Return, word for word, the lines of the listing below from the one with "Task: estimate the DFT (PBEsol)" through the one with "amorphous form of", and no other lines.

-------------------------

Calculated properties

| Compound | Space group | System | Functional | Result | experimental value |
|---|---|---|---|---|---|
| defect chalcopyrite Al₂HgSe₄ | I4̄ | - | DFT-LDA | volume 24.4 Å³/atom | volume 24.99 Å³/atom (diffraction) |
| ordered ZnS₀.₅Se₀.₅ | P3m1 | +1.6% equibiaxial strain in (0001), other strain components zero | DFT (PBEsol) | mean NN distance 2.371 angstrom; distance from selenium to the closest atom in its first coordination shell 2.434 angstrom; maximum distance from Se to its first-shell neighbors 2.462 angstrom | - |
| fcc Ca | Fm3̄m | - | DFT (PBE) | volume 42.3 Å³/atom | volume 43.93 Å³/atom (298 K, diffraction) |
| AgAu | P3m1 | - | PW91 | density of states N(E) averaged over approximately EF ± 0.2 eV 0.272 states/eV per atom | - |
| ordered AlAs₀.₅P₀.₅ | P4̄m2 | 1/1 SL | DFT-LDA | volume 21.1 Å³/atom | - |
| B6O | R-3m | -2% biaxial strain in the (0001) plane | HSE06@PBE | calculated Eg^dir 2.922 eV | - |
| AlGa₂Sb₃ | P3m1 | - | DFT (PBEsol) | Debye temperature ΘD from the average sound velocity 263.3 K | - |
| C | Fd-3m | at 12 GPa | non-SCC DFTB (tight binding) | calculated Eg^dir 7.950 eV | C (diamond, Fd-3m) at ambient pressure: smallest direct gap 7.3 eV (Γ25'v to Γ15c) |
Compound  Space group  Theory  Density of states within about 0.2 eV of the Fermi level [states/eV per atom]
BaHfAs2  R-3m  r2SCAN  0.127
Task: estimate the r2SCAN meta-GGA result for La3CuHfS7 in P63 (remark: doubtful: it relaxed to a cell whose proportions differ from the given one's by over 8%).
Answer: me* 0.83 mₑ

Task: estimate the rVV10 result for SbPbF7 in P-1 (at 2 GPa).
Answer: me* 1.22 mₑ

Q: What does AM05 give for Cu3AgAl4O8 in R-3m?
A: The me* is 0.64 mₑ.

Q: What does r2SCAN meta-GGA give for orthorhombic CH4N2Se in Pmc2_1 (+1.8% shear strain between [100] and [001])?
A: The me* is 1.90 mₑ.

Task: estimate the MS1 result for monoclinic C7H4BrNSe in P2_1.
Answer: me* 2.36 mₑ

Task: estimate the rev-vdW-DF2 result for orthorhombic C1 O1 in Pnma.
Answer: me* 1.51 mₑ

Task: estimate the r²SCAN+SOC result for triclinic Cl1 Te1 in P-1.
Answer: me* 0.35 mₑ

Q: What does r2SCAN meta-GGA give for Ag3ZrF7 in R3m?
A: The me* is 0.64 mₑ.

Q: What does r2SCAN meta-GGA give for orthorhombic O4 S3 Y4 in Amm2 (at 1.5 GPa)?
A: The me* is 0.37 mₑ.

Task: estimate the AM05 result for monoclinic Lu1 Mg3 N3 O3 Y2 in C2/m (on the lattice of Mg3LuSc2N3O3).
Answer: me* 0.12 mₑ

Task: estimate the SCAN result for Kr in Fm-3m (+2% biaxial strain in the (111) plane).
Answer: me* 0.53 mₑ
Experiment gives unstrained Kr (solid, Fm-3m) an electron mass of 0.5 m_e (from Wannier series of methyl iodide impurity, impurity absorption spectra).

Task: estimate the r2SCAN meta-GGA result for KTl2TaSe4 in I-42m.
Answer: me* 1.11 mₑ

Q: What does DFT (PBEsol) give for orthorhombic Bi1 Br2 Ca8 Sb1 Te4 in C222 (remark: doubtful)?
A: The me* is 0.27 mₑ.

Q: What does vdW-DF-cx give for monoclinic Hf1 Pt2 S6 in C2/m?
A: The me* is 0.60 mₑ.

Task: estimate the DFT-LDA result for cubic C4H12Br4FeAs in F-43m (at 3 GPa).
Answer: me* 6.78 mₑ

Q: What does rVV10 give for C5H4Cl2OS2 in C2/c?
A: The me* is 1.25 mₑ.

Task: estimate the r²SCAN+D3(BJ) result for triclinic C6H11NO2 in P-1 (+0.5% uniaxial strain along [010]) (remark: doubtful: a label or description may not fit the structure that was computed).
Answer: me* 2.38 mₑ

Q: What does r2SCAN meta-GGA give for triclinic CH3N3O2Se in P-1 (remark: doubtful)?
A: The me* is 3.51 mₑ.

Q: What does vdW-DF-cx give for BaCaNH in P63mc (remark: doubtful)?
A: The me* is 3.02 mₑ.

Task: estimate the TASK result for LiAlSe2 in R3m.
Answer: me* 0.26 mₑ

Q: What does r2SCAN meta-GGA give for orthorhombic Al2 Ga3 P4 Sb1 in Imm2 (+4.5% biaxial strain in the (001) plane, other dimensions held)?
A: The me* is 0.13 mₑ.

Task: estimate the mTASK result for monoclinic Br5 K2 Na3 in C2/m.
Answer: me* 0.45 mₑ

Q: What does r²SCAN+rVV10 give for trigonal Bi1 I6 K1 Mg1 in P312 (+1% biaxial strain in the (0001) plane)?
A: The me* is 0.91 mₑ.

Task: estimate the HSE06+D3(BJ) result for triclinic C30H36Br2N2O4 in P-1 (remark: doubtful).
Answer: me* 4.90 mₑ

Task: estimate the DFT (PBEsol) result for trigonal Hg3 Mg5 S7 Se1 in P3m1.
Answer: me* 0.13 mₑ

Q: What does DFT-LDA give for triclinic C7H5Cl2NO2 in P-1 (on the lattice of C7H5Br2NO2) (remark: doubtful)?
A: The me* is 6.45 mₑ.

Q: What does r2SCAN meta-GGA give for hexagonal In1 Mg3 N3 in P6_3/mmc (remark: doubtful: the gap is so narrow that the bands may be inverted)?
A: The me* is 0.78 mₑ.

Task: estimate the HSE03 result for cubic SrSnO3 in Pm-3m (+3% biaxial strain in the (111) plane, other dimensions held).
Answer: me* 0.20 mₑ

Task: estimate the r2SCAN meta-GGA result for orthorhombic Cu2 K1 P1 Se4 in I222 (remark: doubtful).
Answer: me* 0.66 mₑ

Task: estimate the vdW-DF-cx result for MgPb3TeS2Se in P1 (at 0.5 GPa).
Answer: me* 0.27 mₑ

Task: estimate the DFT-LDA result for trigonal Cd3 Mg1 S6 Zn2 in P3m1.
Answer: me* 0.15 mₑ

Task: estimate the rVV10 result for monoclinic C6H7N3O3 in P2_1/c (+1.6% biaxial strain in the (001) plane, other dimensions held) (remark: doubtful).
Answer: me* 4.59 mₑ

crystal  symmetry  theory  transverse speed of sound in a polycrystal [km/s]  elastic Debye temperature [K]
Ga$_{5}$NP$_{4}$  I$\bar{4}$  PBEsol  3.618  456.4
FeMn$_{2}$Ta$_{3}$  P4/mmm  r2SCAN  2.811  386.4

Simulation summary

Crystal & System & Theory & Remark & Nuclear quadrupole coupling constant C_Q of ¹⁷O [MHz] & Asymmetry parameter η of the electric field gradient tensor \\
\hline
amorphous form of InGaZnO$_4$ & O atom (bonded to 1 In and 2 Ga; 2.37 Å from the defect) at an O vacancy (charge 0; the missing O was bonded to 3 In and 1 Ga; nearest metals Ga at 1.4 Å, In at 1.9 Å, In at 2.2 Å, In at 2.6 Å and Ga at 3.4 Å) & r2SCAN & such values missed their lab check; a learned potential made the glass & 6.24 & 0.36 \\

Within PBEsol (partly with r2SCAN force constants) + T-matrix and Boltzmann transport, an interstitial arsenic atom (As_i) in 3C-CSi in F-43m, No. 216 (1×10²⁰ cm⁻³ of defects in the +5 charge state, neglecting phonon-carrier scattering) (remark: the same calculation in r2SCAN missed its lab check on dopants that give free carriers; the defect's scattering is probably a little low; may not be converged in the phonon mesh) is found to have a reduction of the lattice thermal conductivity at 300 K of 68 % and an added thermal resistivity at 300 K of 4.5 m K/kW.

-------------------------

*Output of the task*:
Task: estimate the DFT (PBEsol) result for trigonal Hg3 Mg5 S7 Se1 in P3m1.
Answer: me* 0.13 mₑ

Q: What does DFT-LDA give for triclinic C7H5Cl2NO2 in P-1 (on the lattice of C7H5Br2NO2) (remark: doubtful)?
A: The me* is 6.45 mₑ.

Q: What does r2SCAN meta-GGA give for hexagonal In1 Mg3 N3 in P6_3/mmc (remark: doubtful: the gap is so narrow that the bands may be inverted)?
A: The me* is 0.78 mₑ.

Task: estimate the HSE03 result for cubic SrSnO3 in Pm-3m (+3% biaxial strain in the (111) plane, other dimensions held).
Answer: me* 0.20 mₑ

Task: estimate the r2SCAN meta-GGA result for orthorhombic Cu2 K1 P1 Se4 in I222 (remark: doubtful).
Answer: me* 0.66 mₑ

Task: estimate the vdW-DF-cx result for MgPb3TeS2Se in P1 (at 0.5 GPa).
Answer: me* 0.27 mₑ

Task: estimate the DFT-LDA result for trigonal Cd3 Mg1 S6 Zn2 in P3m1.
Answer: me* 0.15 mₑ

Task: estimate the rVV10 result for monoclinic C6H7N3O3 in P2_1/c (+1.6% biaxial strain in the (001) plane, other dimensions held) (remark: doubtful).
Answer: me* 4.59 mₑ

crystal  symmetry  theory  transverse speed of sound in a polycrystal [km/s]  elastic Debye temperature [K]
Ga$_{5}$NP$_{4}$  I$\bar{4}$  PBEsol  3.618  456.4
FeMn$_{2}$Ta$_{3}$  P4/mmm  r2SCAN  2.811  386.4

Simulation summary

Crystal & System & Theory & Remark & Nuclear quadrupole coupling constant C_Q of ¹⁷O [MHz] & Asymmetry parameter η of the electric field gradient tensor \\
\hline
amorphous form of InGaZnO$_4$ & O atom (bonded to 1 In and 2 Ga; 2.37 Å from the defect) at an O vacancy (charge 0; the missing O was bonded to 3 In and 1 Ga; nearest metals Ga at 1.4 Å, In at 1.9 Å, In at 2.2 Å, In at 2.6 Å and Ga at 3.4 Å) & r2SCAN & such values missed their lab check; a learned potential made the glass & 6.24 & 0.36 \\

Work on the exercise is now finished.